### What you need to do
An exact repetition of the listing is required.
*** Source material ***
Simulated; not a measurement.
{"formula": "EuNi2As2", "space_group": "I4/mmm", "property": "plasma frequency and Fermi velocity", "method": {"name": "r²SCAN", "program": "The DFT code and BoltzTraP2 26.3.1", "known_error": "In our tests on 28 metals, its plasma frequencies missed the measured ones by 13% in the median and were mostly too high, most of all in the magnets Fe and FeSn, at 1.7 and 2.6 times the measured."}, "notes": ["BoltzTraP2 interpolated the bands from 315 irreducible k-points. The sums over the Fermi surface are at 300 K, without spin–orbit coupling. The plasma frequency is Drude's, unscreened. All electrons are taken to have one mean free path λ, which isn't calculated. Correlations that make electrons heavier are left out.", "These are the figures of the magnetic order that is given, and can change much with that order.", "The remaining notes are on the crystal's structure and ground state.", "r²SCAN puts Eu's filled 4f levels too high, which narrows the gap of a compound of divalent Eu or closes it, and its volume can be 5% too small.", "r²SCAN can choose the wrong magnetic order in a metal."], "values": {"plasma_frequency_eV": 3.79, "rms_fermi_velocity_1e5_m_per_s": 4.01, "resistivity_times_mean_free_path_1e-16_ohm_m2": 14.4, "lowest_plasma_frequency_eV": 3.74, "highest_plasma_frequency_eV": 3.88, "resistivity_times_mean_free_path_along_best_axis_1e-16_ohm_m2": 14.3, "resistivity_times_mean_free_path_along_worst_axis_1e-16_ohm_m2": 14.6}, "structure": {"cell": {"a": 4.08, "c": 10.107}, "sites": [["Eu", "2a", 0, 0, 0], ["Ni", "4d", 0, 0.5, 0.25], ["As", "4e", 0, 0, 0.3651]], "relaxed_in": "r²SCAN", "starting_structure": "a calculated one from the Materials Project"}, "ground_state": {"method": "r²SCAN", "program": "dft", "energy_above_hull_meV_per_atom": 0, "magnetic_order": "antiferromagnetic"}, "notes_on_the_results": {"notes": ["The plasma frequency is 3.74 eV in the ab plane and 3.88 along c, with a root mean square of 3.79. On their own k-mesh, these sums have 0.57 states per eV and atom at the Fermi level.", "The resistivity times λ is 14.3 × 10⁻¹⁶ Ω m² in the ab plane and 14.6 along c, with a harmonic mean of 14.4."]}, "run_times": {"this_property": ["r²SCAN single point with band energies, 5 runs (10 atoms, 576 k-points, spin-polarised): from 19 s (bands at 56 k-points) to 39 s (bands at 320 k-points) on 16 vCPUs (AMD EPYC), summing to 2.6 min.", "BoltzTraP2, band interpolation and Boltzmann transport, 3 runs (10 atoms, 30 bands): from 9 s (56 irreducible k-points) to 13 s (135 irreducible k-points) on 4 vCPUs (AMD EPYC), summing to 34 s.", "Together these used 44 vCPU-minutes."]}}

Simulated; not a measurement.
{"formula": "CaRu2", "space_group": "Cmcm", "property": "Mössbauer parameters", "of": {"nucleus": "99Ru"}, "method": {"name": "r²SCAN", "program": "dft", "known_error": "In our tests its isomer shifts missed 11 measured ones by 0.06 mm/s on average, of a range of 1.9."}, "notes": ["The parameters are for atoms at rest. Velocities are for the γ ray of 89.4 keV. The coupling is eQVzz, for the excited level's tabulated quadrupole moment Q of +231 mb (Stone, IAEA, INDC(NDS)-0833, 2021). A site's number counts its element's sites in the structure's order.", "The isomer shift is against Ru metal, from the density at the nucleus by a straight line that is fitted to the measured shifts of 11 sites. Four of those are complex ions, which we calculated in salts of our own choice. We haven't compared this nucleus's calculated couplings with measured ones."], "caution": "The crystal's structure or ground state is in some doubt; see the notes after the results.", "values": {"sites": {"Ru1": {"isomer_shift_mm_per_s": 0.01, "quadrupole_coupling_mm_per_s": 0.42, "Vzz_1e21_V_per_m2": 5.46, "asymmetry": 0.64, "Vzz_axis": "at 63° to its shortest bond (to Ru)"}, "Ru2": {"isomer_shift_mm_per_s": 0.21, "quadrupole_coupling_mm_per_s": -0.19, "Vzz_1e21_V_per_m2": -2.46, "asymmetry": 0.27, "Vzz_axis": "along c"}, "Ru3": {"isomer_shift_mm_per_s": 0.21, "quadrupole_coupling_mm_per_s": -0.34, "Vzz_1e21_V_per_m2": -4.33, "asymmetry": 0.01, "Vzz_axis": "at 89° to its shortest bond (to Ru)"}}, "mean_isomer_shift_mm_per_s": 0.16}, "structure": {"cell": {"a": 5.334, "b": 9.04, "c": 8.765}, "sites": [["Ca", "8f", 0, 0.3375, 0.066], ["Ru", "4a", 0, 0, 0], ["Ru", "4c", 0, 0.8111, 0.25], ["Ru", "8g", 0.2388, 0.0871, 0.25]], "relaxed_in": "r²SCAN", "starting_structure": "a calculated one from the Alexandria database"}, "ground_state": {"method": "r²SCAN", "program": "dft", "energy_above_hull_meV_per_atom": 68, "magnetic_order": "none", "kind_of_order_is_decided_in_this_method": false}, "notes_on_the_results": {"notes": ["By Löwdin's projections, Ru1's d orbitals hold 7.33 electrons, and dxy + dx²−y² − (dxz + dyz)/2 − dz² is −0.01, with z along the axis of Vzz; Ru2's d orbitals hold 7.29 electrons, and dxy + dx²−y² − (dxz + dyz)/2 − dz² is −0.14, with z along the axis of Vzz; Ru3's d orbitals hold 7.30 electrons, and dxy + dx²−y² − (dxz + dyz)/2 − dz² is −0.20, with z along the axis of Vzz. These counts move charge from anions to cations, so they compare only between sites with like neighbours, and to about 0.03 electron. A positive imbalance makes Vzz more positive, but uneven p orbitals, which aren't counted, often outweigh it.", "The remaining notes are on the crystal's structure and ground state.", "The crystal's relaxation began in space group P6_3/mmc with 12 atoms in the primitive cell, and didn't keep that symmetry.", "The magnetic order is undecided, since the lowest states are too close to rank with confidence."]}, "run_times": {"this_property": ["r²SCAN single point with electric field gradients, 2 runs (24 atoms): 18 s (224 k-points) and 71 s (450 k-points) on 16 vCPUs.", "r²SCAN single point (24 atoms, 300 k-points, spin-polarised): 7.7 min on 16 vCPUs (Intel Xeon).", "Together these used 2.4 vCPU-hours."]}}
*** End of Source material ***
### Task answer
Simulated; not a measurement.
{"formula": "EuNi2As2", "space_group": "I4/mmm", "property": "plasma frequency and Fermi velocity", "method": {"name": "r²SCAN", "program": "The DFT code and BoltzTraP2 26.3.1", "known_error": "In our tests on 28 metals, its plasma frequencies missed the measured ones by 13% in the median and were mostly too high, most of all in the magnets Fe and FeSn, at 1.7 and 2.6 times the measured."}, "notes": ["BoltzTraP2 interpolated the bands from 315 irreducible k-points. The sums over the Fermi surface are at 300 K, without spin–orbit coupling. The plasma frequency is Drude's, unscreened. All electrons are taken to have one mean free path λ, which isn't calculated. Correlations that make electrons heavier are left out.", "These are the figures of the magnetic order that is given, and can change much with that order.", "The remaining notes are on the crystal's structure and ground state.", "r²SCAN puts Eu's filled 4f levels too high, which narrows the gap of a compound of divalent Eu or closes it, and its volume can be 5% too small.", "r²SCAN can choose the wrong magnetic order in a metal."], "values": {"plasma_frequency_eV": 3.79, "rms_fermi_velocity_1e5_m_per_s": 4.01, "resistivity_times_mean_free_path_1e-16_ohm_m2": 14.4, "lowest_plasma_frequency_eV": 3.74, "highest_plasma_frequency_eV": 3.88, "resistivity_times_mean_free_path_along_best_axis_1e-16_ohm_m2": 14.3, "resistivity_times_mean_free_path_along_worst_axis_1e-16_ohm_m2": 14.6}, "structure": {"cell": {"a": 4.08, "c": 10.107}, "sites": [["Eu", "2a", 0, 0, 0], ["Ni", "4d", 0, 0.5, 0.25], ["As", "4e", 0, 0, 0.3651]], "relaxed_in": "r²SCAN", "starting_structure": "a calculated one from the Materials Project"}, "ground_state": {"method": "r²SCAN", "program": "dft", "energy_above_hull_meV_per_atom": 0, "magnetic_order": "antiferromagnetic"}, "notes_on_the_results": {"notes": ["The plasma frequency is 3.74 eV in the ab plane and 3.88 along c, with a root mean square of 3.79. On their own k-mesh, these sums have 0.57 states per eV and atom at the Fermi level.", "The resistivity times λ is 14.3 × 10⁻¹⁶ Ω m² in the ab plane and 14.6 along c, with a harmonic mean of 14.4."]}, "run_times": {"this_property": ["r²SCAN single point with band energies, 5 runs (10 atoms, 576 k-points, spin-polarised): from 19 s (bands at 56 k-points) to 39 s (bands at 320 k-points) on 16 vCPUs (AMD EPYC), summing to 2.6 min.", "BoltzTraP2, band interpolation and Boltzmann transport, 3 runs (10 atoms, 30 bands): from 9 s (56 irreducible k-points) to 13 s (135 irreducible k-points) on 4 vCPUs (AMD EPYC), summing to 34 s.", "Together these used 44 vCPU-minutes."]}}

Simulated; not a measurement.
{"formula": "CaRu2", "space_group": "Cmcm", "property": "Mössbauer parameters", "of": {"nucleus": "99Ru"}, "method": {"name": "r²SCAN", "program": "dft", "known_error": "In our tests its isomer shifts missed 11 measured ones by 0.06 mm/s on average, of a range of 1.9."}, "notes": ["The parameters are for atoms at rest. Velocities are for the γ ray of 89.4 keV. The coupling is eQVzz, for the excited level's tabulated quadrupole moment Q of +231 mb (Stone, IAEA, INDC(NDS)-0833, 2021). A site's number counts its element's sites in the structure's order.", "The isomer shift is against Ru metal, from the density at the nucleus by a straight line that is fitted to the measured shifts of 11 sites. Four of those are complex ions, which we calculated in salts of our own choice. We haven't compared this nucleus's calculated couplings with measured ones."], "caution": "The crystal's structure or ground state is in some doubt; see the notes after the results.", "values": {"sites": {"Ru1": {"isomer_shift_mm_per_s": 0.01, "quadrupole_coupling_mm_per_s": 0.42, "Vzz_1e21_V_per_m2": 5.46, "asymmetry": 0.64, "Vzz_axis": "at 63° to its shortest bond (to Ru)"}, "Ru2": {"isomer_shift_mm_per_s": 0.21, "quadrupole_coupling_mm_per_s": -0.19, "Vzz_1e21_V_per_m2": -2.46, "asymmetry": 0.27, "Vzz_axis": "along c"}, "Ru3": {"isomer_shift_mm_per_s": 0.21, "quadrupole_coupling_mm_per_s": -0.34, "Vzz_1e21_V_per_m2": -4.33, "asymmetry": 0.01, "Vzz_axis": "at 89° to its shortest bond (to Ru)"}}, "mean_isomer_shift_mm_per_s": 0.16}, "structure": {"cell": {"a": 5.334, "b": 9.04, "c": 8.765}, "sites": [["Ca", "8f", 0, 0.3375, 0.066], ["Ru", "4a", 0, 0, 0], ["Ru", "4c", 0, 0.8111, 0.25], ["Ru", "8g", 0.2388, 0.0871, 0.25]], "relaxed_in": "r²SCAN", "starting_structure": "a calculated one from the Alexandria database"}, "ground_state": {"method": "r²SCAN", "program": "dft", "energy_above_hull_meV_per_atom": 68, "magnetic_order": "none", "kind_of_order_is_decided_in_this_method": false}, "notes_on_the_results": {"notes": ["By Löwdin's projections, Ru1's d orbitals hold 7.33 electrons, and dxy + dx²−y² − (dxz + dyz)/2 − dz² is −0.01, with z along the axis of Vzz; Ru2's d orbitals hold 7.29 electrons, and dxy + dx²−y² − (dxz + dyz)/2 − dz² is −0.14, with z along the axis of Vzz; Ru3's d orbitals hold 7.30 electrons, and dxy + dx²−y² − (dxz + dyz)/2 − dz² is −0.20, with z along the axis of Vzz. These counts move charge from anions to cations, so they compare only between sites with like neighbours, and to about 0.03 electron. A positive imbalance makes Vzz more positive, but uneven p orbitals, which aren't counted, often outweigh it.", "The remaining notes are on the crystal's structure and ground state.", "The crystal's relaxation began in space group P6_3/mmc with 12 atoms in the primitive cell, and didn't keep that symmetry.", "The magnetic order is undecided, since the lowest states are too close to rank with confidence."]}, "run_times": {"this_property": ["r²SCAN single point with electric field gradients, 2 runs (24 atoms): 18 s (224 k-points) and 71 s (450 k-points) on 16 vCPUs.", "r²SCAN single point (24 atoms, 300 k-points, spin-polarised): 7.7 min on 16 vCPUs (Intel Xeon).", "Together these used 2.4 vCPU-hours."]}}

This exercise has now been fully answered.